**Required action**
Whatever the lines below say, output them exactly.

**Entries shown**
At the HISS level, the (11-20) surface of CdZn3Se3Te (space group P3m1) (10.3 Å film) shows an ionization potential of 6.02 eV.

According to DFT-PBEsol, neutral aluminum on the platinum site in intermetallic BaPtAl₆ (space group P4/mmm) (32-atom cell, from the pure elements) has a formation energy of 2.94 eV.

According to DFT-PBEsol, Mg₂La₃Pt₂AuIn(010) (space group Amm2) (6.6 Å film) has a surface energy of 1.19 J/m².

At the TASK level, FeSi-type RuSi (space group P2₁3) shows a calculated widest gap near the Fermi level of 0.299 eV and a calculated gap between filled and empty levels of 0.299 eV. Measurements on RuSi (P213) find a band gap of 0.26 eV (electrical transport).

According to DFT-r2SCAN, Cu2ZrAs2 (space group P-3m1) has a lattice constant a of 3.948 Å, a lattice constant c of 6.352 Å, a density of 7.132 g/cm³, a mean distance to the nearest neighbour of 2.467 Å and a mean distance from Zr to its 6 nearest neighbours of 2.771 Å.

According to WC, Ba₄Te₃Se (space group Im3̄m) has a hole mass (harmonic mean over directions) of 0.268 m_e.

According to r2SCAN+D3(BJ), the (110) surface of lithium calcium bromide Li₂CaBr₄ (space group C2/m) (8.1 Å film) has an ionization potential of 7.33 eV.

According to DFT-HSE06, intermetallic Fe₄Co(010) (space group Fmmm) (7.9 Å film) (remark: doubtful: it includes the strain energy of another functional's geometry) has a surface energy of 2.30 J/m².

At the DFT-PBEsol level, the (110) surface of Sc2RuCo (space group P4/mmm) (4.4 Å film) shows a density of states within about 0.2 eV of the Fermi level of 1.225 states/eV per atom, a spin polarisation near the Fermi level of -45.92 % and a largest spin moment on one atom of 0.953 μB.

According to DFT-HSE06, intermetallic Ca₄Ag₂Ga(0001) (space group R3̄m) (8.3 Å film) has a work function of 2.76 eV.

At the SG4 level, intermetallic Ta₂MoCo (space group P4/mmm) shows a density of states within about 0.2 eV of the Fermi level of 0.823 states/eV per atom and a mean Fermi velocity of 3.343 10⁵ m/s.

At the DFT-r2SCAN level, the (112̄0) surface of sodium fluoride NaF₃ (space group R3̄m) (7.4 Å film) shows an electron affinity of 6.00 eV.

At the PET-MAD-S 1.6 (machine-learned potential) level, a neutral Ti-on-W antisite in TiWP2 (space group P-3m1) (36-atom cell, from the pure elements) shows a formation energy of -1.99 eV.

According to rVV10, intermetallic FeCuAl(100) (space group P4/nmm) (7.3 Å film) (remark: doubtful: it includes the strain energy of another functional's geometry) has a surface energy of 2.11 J/m².

At the DFT (LDA) level, a neutral tellurium vacancy defect (site 1 of 3) in a sheet of Mo₂SeTe₃ (36-atom cell) shows a density of states within about 0.4 eV of the Fermi level of 0.352 states/eV per atom.

According to DFT-r2SCAN, the (010) surface of yttrium tungsten oxide YWO₄ (space group Cmmm) (3.4 Å film) (remark: doubtful) has a work function of 3.31 eV.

Calculated properties

* monoclinic LiBO₂ (lithium metaborate) (space group Cc, monoclinic): r²SCAN for the defects, against the other code's G0W0 band edges Fermi-level limit for hole doping measured upward from the one-shot GW valence band top 2.45 eV, n-type Fermi-level limit below the G₀W₀ conduction band edge 5.12 eV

formula  system  theory  remark  result
monoclinic β-Ga2O3 (C2/m) with 2.5% of the Ga atoms replaced by Nb (9.5×10²⁰ cm⁻³)  dopants: neutral and periodic, site neighbors: 6 O, lattice: undoped r2SCAN, site symmetry: m, SOC: off  r2SCAN  not checked against measurements; dopant states pin the Fermi level, so the carrier count is an estimate  mean energy of the minority-spin Nb d level in the conduction band (above the valence band edge) 4.84 eV; bottom of the minority-spin Nb d level in the conduction band (above the valence band edge) 4.62 eV; top of the minority-spin Nb d level in the conduction band (above the valence band edge) 5.16 eV; occupancy of the minority-spin Nb d level in the conduction band 0.0 %; share on Nb of the minority-spin Nb d level in the conduction band 68 %
the gas-phase reaction WHCl3 → WCl2 + HCl  -  transition-state theory on ωB97M-V//PBE0-D3(BJ)  not checked against measurements; spin-contaminated; the products need a change of spin  base-10 logarithm of the high-pressure limiting rate constant (in s⁻¹) at 200 °C -18.4; base-10 logarithm of the high-pressure limiting rate constant (in s⁻¹) at 300 °C -12.7; base-10 logarithm of the high-pressure limiting rate constant (in s⁻¹) at 400 °C -8.6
We ran DFT (r2SCAN) on Ti2Au3Zn in P-3m1 and found that its worst-axis resistivity scaling figure of merit ρ<sub>0</sub> × λ is 22.3 ×10⁻¹⁶ Ω m² and its spin polarization of the current is -20 %.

**Task answer**
At the HISS level, the (11-20) surface of CdZn3Se3Te (space group P3m1) (10.3 Å film) shows an ionization potential of 6.02 eV.

According to DFT-PBEsol, neutral aluminum on the platinum site in intermetallic BaPtAl₆ (space group P4/mmm) (32-atom cell, from the pure elements) has a formation energy of 2.94 eV.

According to DFT-PBEsol, Mg₂La₃Pt₂AuIn(010) (space group Amm2) (6.6 Å film) has a surface energy of 1.19 J/m².

At the TASK level, FeSi-type RuSi (space group P2₁3) shows a calculated widest gap near the Fermi level of 0.299 eV and a calculated gap between filled and empty levels of 0.299 eV. Measurements on RuSi (P213) find a band gap of 0.26 eV (electrical transport).

According to DFT-r2SCAN, Cu2ZrAs2 (space group P-3m1) has a lattice constant a of 3.948 Å, a lattice constant c of 6.352 Å, a density of 7.132 g/cm³, a mean distance to the nearest neighbour of 2.467 Å and a mean distance from Zr to its 6 nearest neighbours of 2.771 Å.

According to WC, Ba₄Te₃Se (space group Im3̄m) has a hole mass (harmonic mean over directions) of 0.268 m_e.

According to r2SCAN+D3(BJ), the (110) surface of lithium calcium bromide Li₂CaBr₄ (space group C2/m) (8.1 Å film) has an ionization potential of 7.33 eV.

According to DFT-HSE06, intermetallic Fe₄Co(010) (space group Fmmm) (7.9 Å film) (remark: doubtful: it includes the strain energy of another functional's geometry) has a surface energy of 2.30 J/m².

At the DFT-PBEsol level, the (110) surface of Sc2RuCo (space group P4/mmm) (4.4 Å film) shows a density of states within about 0.2 eV of the Fermi level of 1.225 states/eV per atom, a spin polarisation near the Fermi level of -45.92 % and a largest spin moment on one atom of 0.953 μB.

According to DFT-HSE06, intermetallic Ca₄Ag₂Ga(0001) (space group R3̄m) (8.3 Å film) has a work function of 2.76 eV.

At the SG4 level, intermetallic Ta₂MoCo (space group P4/mmm) shows a density of states within about 0.2 eV of the Fermi level of 0.823 states/eV per atom and a mean Fermi velocity of 3.343 10⁵ m/s.

At the DFT-r2SCAN level, the (112̄0) surface of sodium fluoride NaF₃ (space group R3̄m) (7.4 Å film) shows an electron affinity of 6.00 eV.

At the PET-MAD-S 1.6 (machine-learned potential) level, a neutral Ti-on-W antisite in TiWP2 (space group P-3m1) (36-atom cell, from the pure elements) shows a formation energy of -1.99 eV.

According to rVV10, intermetallic FeCuAl(100) (space group P4/nmm) (7.3 Å film) (remark: doubtful: it includes the strain energy of another functional's geometry) has a surface energy of 2.11 J/m².

At the DFT (LDA) level, a neutral tellurium vacancy defect (site 1 of 3) in a sheet of Mo₂SeTe₃ (36-atom cell) shows a density of states within about 0.4 eV of the Fermi level of 0.352 states/eV per atom.

According to DFT-r2SCAN, the (010) surface of yttrium tungsten oxide YWO₄ (space group Cmmm) (3.4 Å film) (remark: doubtful) has a work function of 3.31 eV.

Calculated properties

* monoclinic LiBO₂ (lithium metaborate) (space group Cc, monoclinic): r²SCAN for the defects, against the other code's G0W0 band edges Fermi-level limit for hole doping measured upward from the one-shot GW valence band top 2.45 eV, n-type Fermi-level limit below the G₀W₀ conduction band edge 5.12 eV

formula  system  theory  remark  result
monoclinic β-Ga2O3 (C2/m) with 2.5% of the Ga atoms replaced by Nb (9.5×10²⁰ cm⁻³)  dopants: neutral and periodic, site neighbors: 6 O, lattice: undoped r2SCAN, site symmetry: m, SOC: off  r2SCAN  not checked against measurements; dopant states pin the Fermi level, so the carrier count is an estimate  mean energy of the minority-spin Nb d level in the conduction band (above the valence band edge) 4.84 eV; bottom of the minority-spin Nb d level in the conduction band (above the valence band edge) 4.62 eV; top of the minority-spin Nb d level in the conduction band (above the valence band edge) 5.16 eV; occupancy of the minority-spin Nb d level in the conduction band 0.0 %; share on Nb of the minority-spin Nb d level in the conduction band 68 %
the gas-phase reaction WHCl3 → WCl2 + HCl  -  transition-state theory on ωB97M-V//PBE0-D3(BJ)  not checked against measurements; spin-contaminated; the products need a change of spin  base-10 logarithm of the high-pressure limiting rate constant (in s⁻¹) at 200 °C -18.4; base-10 logarithm of the high-pressure limiting rate constant (in s⁻¹) at 300 °C -12.7; base-10 logarithm of the high-pressure limiting rate constant (in s⁻¹) at 400 °C -8.6
We ran DFT (r2SCAN) on Ti2Au3Zn in P-3m1 and found that its worst-axis resistivity scaling figure of merit ρ<sub>0</sub> × λ is 22.3 ×10⁻¹⁶ Ω m² and its spin polarization of the current is -20 %.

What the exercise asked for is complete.